Is it hard to be a famous musician and a preacher at the same time?

No.  People come to the church, to the tabernacle, and take pictures out in front of the sign.  They come out there and just sit out there.  I can’t leave the house because there’s a horde of people out front.  And I’m staying at the tabernacle right now because they’re remodeling the house, so sometimes I have to sit down the street because there’s people in front of the tabernacle, in front of the gates.

Then there’s sometimes I just come down there and get out the car and just start huggin’ and kissin’ ‘em, that’s all.  And that’s all they want!  They don’t want to hurt you, they just want to say, “I just love your music; I’ve been listening to you so long.”  So I just start huggin’ ‘em and they say, “I just didn’t know he would do that.  I mean, he just got out of the car and hugged me.  I thought he might be a little stand-offish,” or something.  And I’m like, “I don’t know how to be stand-offish.  I was raised in Michigan.  I been waitin’ down the street for two hours.  Y’all won’t leave (laughs).”

Does the way you sing affect the way you preach or vice versa?

I think it’s all mixed in together.  I can’t sing no better than the way I can preach, and I can’t preach no better than the way I can sing.

Do you remember the first time you ever performed?
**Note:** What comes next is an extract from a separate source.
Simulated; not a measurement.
{"formula": "SrVTeO6", "space_group": "P312", "property": "relaxed structure and formation energy", "method": {"name": "r²SCAN", "program": "dft", "known_error": "On oxides and halides in our tests, it missed measured formation enthalpies by 0.07 eV per atom and volumes by 1% on average. Its competing phases and elements may have used any of our builds. Put on one zero, their energies agreed within 0.13 meV per atom in nine of ten, but about one magnetic run in fifty ended in another state."}, "notes": ["A learned potential took the relaxation's first steps, and DFT finished it. No distortion of lower symmetry was looked for, except any that an order of spins or orbitals brings, so the crystal may be unstable against one.", "The values with spin–orbit coupling rest on a further run, with no atom moved and the spins started along c. All the others leave it out.", "The hull is built from a list of measured and predicted phases of these elements, in the same method. Most of those were relaxed by a learned potential and then loosely by DFT, which in a few left the potential's cell as it was.", "In our tests the cohesive energies of 22 transition metals missed by 0.4 eV per atom on average, and a compound carries its elements' errors in proportion.", "Its gap is called direct or indirect in the zone of the magnetic cell, which is twice as large as the crystal's primitive cell and folds its bands.", "r²SCAN can choose the wrong magnetic order, or give one to a crystal that really has none."], "caution": "Some of these results are doubtful; see the notes after them.", "structure": {"cell": {"a": 5.165, "c": 5.351}, "sites": [["Sr", "1a", 0, 0, 0], ["V", "1d", "1/3", "2/3", 0.5], ["Te", "1f", "2/3", "1/3", 0.5], ["O", "6l", 0.388, 0.0004, 0.7026]], "relaxed_in": "r²SCAN", "before_relaxation": {"source": "a calculated one, made by putting other elements into a structure from the Materials Project or the Crystallography Open Database and relaxing it with the learned potential PET-OMat", "space_group": "P312", "cell": {"a": 5.214, "c": 5.493}, "sites": [["Sr", "1a", 0, 0, 0], ["V", "1d", "1/3", "2/3", 0.5], ["Te", "1f", "2/3", "1/3", 0.5], ["O", "6l", 0.3819, 0.0017, 0.6994]]}}, "values": {"formation_energy_eV_per_atom": -2.227, "energy_above_hull_meV_per_atom": 22, "cohesive_energy_eV_per_atom": 5.09, "band_gap_eV": 0.86, "gap_is_direct": false, "least_direct_gap_eV": 0.91, "density_g_per_cm3": 4.87, "volume_Å3_per_atom": 13.73, "magnetic_order": "antiferromagnetic", "kind_of_order_is_decided_in_this_method": true, "net_moment_μB_per_formula_unit": 0.0, "formation_energy_with_spin_orbit_eV_per_atom": -2.219, "band_gap_with_spin_orbit_eV": 0.86, "dimensions_of_bonding": 3, "is_polar": false, "nearest_neighbours_Å": {"Te–O": 1.93, "V–O": 1.93, "Sr–O": 2.56}, "neighbours": {"Sr": "6 O at 2.56 Å [SrO₆ octahedron, angles 85 to 95°]", "V": "6 O at 1.93 Å [VO₆ octahedron, angles 79 to 100°]", "Te": "6 O at 1.93 Å [TeO₆ octahedron, angles 79 to 100°]", "O": "1 Te at 1.93 Å, 1 V at 1.93 Å (Te–O–V 101°) and 1 Sr at 2.56 Å"}, "lowest_mixture_of_other_formulas": [{"formula": "SrV2O6", "space_group": "Pnma", "share_of_atoms": 0.5, "formation_energy_eV_per_atom": -2.821, "structure_is_from": "the Materials Project"}, {"formula": "SrTe3O8", "space_group": "P4_2/m", "share_of_atoms": 0.333, "formation_energy_eV_per_atom": -1.535, "structure_is_from": "the Materials Project"}, {"formula": "SrTeO4", "space_group": "Pbcn", "share_of_atoms": 0.167, "formation_energy_eV_per_atom": -1.962, "structure_is_from": "the Materials Project"}], "energy_above_that_mixture_meV_per_atom": 22}, "notes_on_the_results": {"notes": ["Through its 6 O, Sr shares corners with 6 V and 6 Te. Through its 6 O, V shares edges with 3 Te, and corners with 6 Sr. Through its 6 O, Te shares edges with 3 V, and corners with 6 Sr.", "The formation energy is relative to fcc Sr (ferromagnetic in r²SCAN, unlike the real metal; the moments lower that metal by about 8 meV per Sr atom), bcc V, trigonal Te and O₂ molecules.", "Another structure of this formula, one from Alexandria in space group P-31c, lies 1 meV per atom above the crystal, which counts as a tie, and has nearly the same volume.", "Without a U, the gap in r²SCAN of a compound with moments on an open d shell can be several times too narrow."]}, "run_times": {"relaxation_and_ground_state": ["The learned potential PET-OMat, first guess at the structure, which DFT may not use (9 atoms): 8 s on 4 vCPUs (AMD EPYC).", "r²SCAN single point, 8 runs: from 8 s (9 atoms, 6×6×6 k-mesh, light settings) to 25 s (9 atoms, 8×8×8 k-mesh, spin-polarised) on 4 vCPUs (AMD EPYC), summing to 1.9 min.", "r²SCAN single point, 4 runs (spin-polarised): from 10 s (18 atoms, 96 k-points, light settings) to 32 s (18 atoms, 256 k-points) on 16 vCPUs (AMD EPYC), summing to 76 s.", "r²SCAN relaxation, 2 runs (spin-polarised, 6 steps): 11 s (9 atoms, 150 k-points) and 30 s (18 atoms, 90 k-points) on 16 vCPUs (AMD EPYC).", "r²SCAN single point with band energies, 3 runs (18 atoms, spin-polarised): from 11 s (45 k-points, bands at 11 k-points) to 62 s (256 k-points, bands at 160 k-points) on 16 vCPUs (AMD EPYC), summing to 1.7 min.", "r²SCAN+SOC single point with band energies (18 atoms, 45 k-points, bands at 11 k-points): 70 s on 16 vCPUs (AMD EPYC).", "Together these used 86 vCPU-minutes."]}}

I sung with the high school choir and I was in the Glee Club.  I was always singing with a group of people, it wasn’t like me performing so much as it was a vast choir thing.  And then after that, I just kind of started singing in the shop class because the machines was running and nobody could hear me no way, and I had on ear muffs and goggles.  One day, I turned the machine off, the lathe, and I looked around and all the whole class is standing behind me saying, “This guy can sing,” and I’m thinking, “You gotta be kidding me.  I mean, come on.  What are you doing, standing behind me like this?”

I just never took it seriously and I don’t take it seriously now.  I don’t do nothing to sing, I don’t have no special thing I gotta rub before I go sing.  I don’t even practice.  I just go out there, (sings) Spendin’ my days thinking ‘bout you, girl.  Whatever, you know?  I don’t know how to be a big shot or something.  I mean, we just regular ordinary people.

The old recordings have so much character to them.  When you go to record new music, is it hard to get that indefinable quality to it?

I just go in there and I already wrote the songs out, Willie’s already done the music, and we go and show the musicians how it goes.  Then the band cuts it, and then Al comes in and sings it.

Within the first second of “Tired of Being Alone,” you can tell that everything is right about it – the sound of the recording, the music, the playing.  What do you think gives certain songs that magic, where you can tell it’s a classic right away, whereas other good ones might be forgotten?

“Tired of Being Alone” just draws you right in (sings the opening notes).  It just sucks you right in, so when I start singing, I’m so tired, you’re already caught.  The other day when I was singing it in Ireland someplace or Scotland and I didn’t think the people would know “Tired of Being Alone,” but they knew every single word and note.  I missed one of the high notes and one lady said, “Aw, come on Al, sing the song right (laughs).”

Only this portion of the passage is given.